Being Men: Determining Your Sphere of Influence

I heard this story about a mid-west megachurch pastor

One sunday he announced to his large congregation, “We need a 4th grade boys Sunday School teacher.”  By Tuesday, no one had responded, and then in walked an older gentlemen who mumbled, “I am here for the 4th grade sunday school teacher.”

The pastor looked at him excitedly and said, “Great, do you like to teach?” ”No” the man grumbled.  A little perplexed, but still in need of a teacher, the pastor pressed, “Well do you like mentoring boys?”  ”No” the man responded.

“Then what are you doing in my office?” the pastor wondered aloud.

“Well you said that you need a 4th grade sunday school teacher so I am here.”

The pastor took a deep breath, and then said, “What do you like to do?”  The man quickly responded, “I like to fix cars.”  Then the pastor thought about it, and said to him, “Well we have a lot of single moms in this congregation on tight budgets, and we have this empty building in the back of our lot.  What if Thursday nights you were to open up that building and the moms could bring their cars to be fixed for free.”  The older gentlemen’s face lit up at the idea.

5 years later, they have expanded their car ministry, renovated the building to have multiple bays, and have men serving out there every night of the week.
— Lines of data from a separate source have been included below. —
## Si(111) slab with a single H atom adsorbed on every top-layer atom, band of the Si-H stretch of SiH bonded to three Si (the higher in wavenumber of 2 such; 3 modes per cell) at the reacting site after the step Si-H* + SiMe3(NMe2) → Si-SiMe3* + HNMe2, 1.2 nm² cell
DFT (PBEsol) results
remark: not checked against measurements; the product may have lower forms
per-cell infrared absorption intensity for light polarized normal to the surface: 21 km/mol

## the aqueous cleavage of the Si-N bond of Si(NH2)2F-NHSiH3 (a cluster model of silicon nitride) by H3PO4, 6 further explicit waters, etchant at 1 mol/L, associative path
ωB97M-V/C-PCM//B3LYP-D4 results
remark: this method missed its lab check
Gibbs free energy of the third intermediate (adduct) relative to the separated reactants at 25 °C: -46.3 kJ mol⁻¹
ΔG(TS4) vs. separated reactants (H transfer, 25 °C): -48.0 kJ mol⁻¹
ΔG(INT4) vs. separated reactants (adduct, 25 °C): -56.3 kJ mol⁻¹
ΔG of the fifth intermediate (adduct) vs. separated reactants at 25 °C: -107.2 kJ mol⁻¹
ΔG(isolated reactants → TS6) at 25 °C with the Si-N bond breaking in TS6: -77.5 kJ mol⁻¹
relative Gibbs energy of the post-reaction complex (25 °C, separated reactants as zero): -89.9 kJ mol⁻¹

## amorphous phase of In-Ga-Zn-O with 3:1:1 cation stoichiometry, hydroxyl's O at interstitial H (charge +1)
LAK ΔSCF on r2SCAN geometries results
remark: a learned potential made the glass; without the cell's charged background, about 0.2 eV higher per unit of positive charge; some sites include a lasting rearrangement of the glass
mean shift in O 1s core-electron binding energy (ΔCEBE) across 16 sites, measured from the oxygen average in the defect-free film: 1.75 eV
O 1s core-level shift (CLS) from the mean O 1s BE of the defect-free film, minimum across 16 sites: 0.75 eV
O 1s core-level shift (CLS) from the mean O 1s BE of the defect-free film, maximum across 16 sites: 2.19 eV

## Cu (Fm-3m), Al-O pair (Al on Cu's site and interstitial O), 108-site supercell
r2SCAN meta-GGA results
remark: not checked against measurements; only an order of magnitude, with no vibrational entropy
common logarithm of the equilibrium pair formation constant at 100 °C (pairs over the product of unbound solutes, each normalised per host atom, at infinite dilution): 9.7
common logarithm of the equilibrium pair formation constant at 400 °C (pairs over the product of unbound solutes, each normalised per host atom, at infinite dilution): 5.7

## gas-phase reaction SnH → Sn + H
a collision-limit estimate on ωB97M(2)//PBE0-D3(BJ) results
remark: not checked against measurements; spin-orbit coupling is treated only roughly
maximum possible log10 k∞ at 200 °C, k∞ in s⁻¹: -11.5
maximum possible log10 k∞ at 300 °C, k∞ in s⁻¹: -7.0
maximum possible log10 k∞ at 400 °C, k∞ in s⁻¹: -3.8

## MgCp2 adsorbed on Si0.5Ge0.5(100)-(2×1), with one Cl on each dimer atom, coverage 0.82 per nm², intact
r2SCAN+rVV10 results
remark: not checked against measurements; one random arrangement of the alloy; at best metastable, as a reacted form is lower in r2SCAN+rVV10
adsorbate binding energy E_b (more negative = stronger binding): -0.50 eV

## Mo (Im-3m), free-standing 0.63 nm thick (100) film, 4 atomic layers, with 10.1 H atoms/nm² adsorbed in an ordered layer on the top face, 300 K, current along [001]
RPBE on rescaled r2SCAN geometries results
remark: not checked against measurements
ballistic electrical conductance per unit transverse length: 9.02 G₀/nm
G_ballistic/A: 1.10 ×10¹⁵ S/m²
Sharvin conductance per unit area relative to the bulk value: 0.883
ratio of electrical conductivity to that of the bulk for a common constant relaxation time: 0.523

## reaction SiClI3* → SiClI2* + I* on Si-terminated ZrSi2(021) (axes c < a < b)
harmonic transition-state theory on r2SCAN+rVV10//rev-vdW-DF2 results
remark: the same calculation in rev-vdW-DF2 missed its lab check on barriers; the path may rise further; only an estimate, as no saddle converged
log10 of the forward rate coefficient in s⁻¹ at 200 °C: 13.0
log10 of the forward rate coefficient in s⁻¹ at 300 °C: 12.9
log10 of the forward rate coefficient in s⁻¹ at 400 °C: 12.7
log10 k_b (s⁻¹ per site, unit coverages) at 300 °C: -5.0
log10 of the reactive sticking probability at 300 °C: 0.0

For many of us we’ve never been invited to consider what is our sphere of influence.

We shuffle into rooms filled with clipboards giving us specific “needs” to be filled.  Suzanne Summers interrupts our TV viewing pleading with us to send just $1.  By year’s end we survey a list of charities to give away our CPA approved nontaxable contributions.  We donate a can of soup, hang drywall, usher, and teach 4th grade boys all because someone else told us to.  We try to get by with just doing enough, but strangely it doesn’t satisfy this urge to be making an impact.

I believe that’s because we’ve never been invited to uncover what passion lays dormant within our lives.   Fredrick Buechner says, “The place God calls you to is the place where your deep gladness and the world’s deep hunger meet.” However, We’ve never been awakened to consider the spheres of influence we inhabit.  We simply go through the motions because a a volunteer recruiter with a clipboard told us to, and quite frankly that’s safer.

Its partly because once we start infiltrating those spheres, we discover that the need is far greater than we imagined (one man on Thursday night couldnt fix all the cars) and that can become overwhelming.

After the earthquakes in Haiti, researchers examined at what level do people start tuning out the need around them.  When its 7,000,000 in need? 1,000,000? 500,000? 1,000?  What they discovered is if charities introduced you to Rosalita who was starving, you would give.  But as soon as you discovered that Rosalita had a brother who was starving as well giving would drastically reduce.  This is because once we see a systemic problem we become overwhelmed.

The truth is we impact lives, positively or negatively, in everything we do.  Whether it is life long friendships, brief business encounters or people in traffic.  We bump into a myriad of people every day who are in need. We all inhabit these different spheres, the question is how are we impacting these spheres?  Are they orbiting around our lives, or are we infiltrating into these spheres?  Are we overwhelmed or exhilarated by the challenge?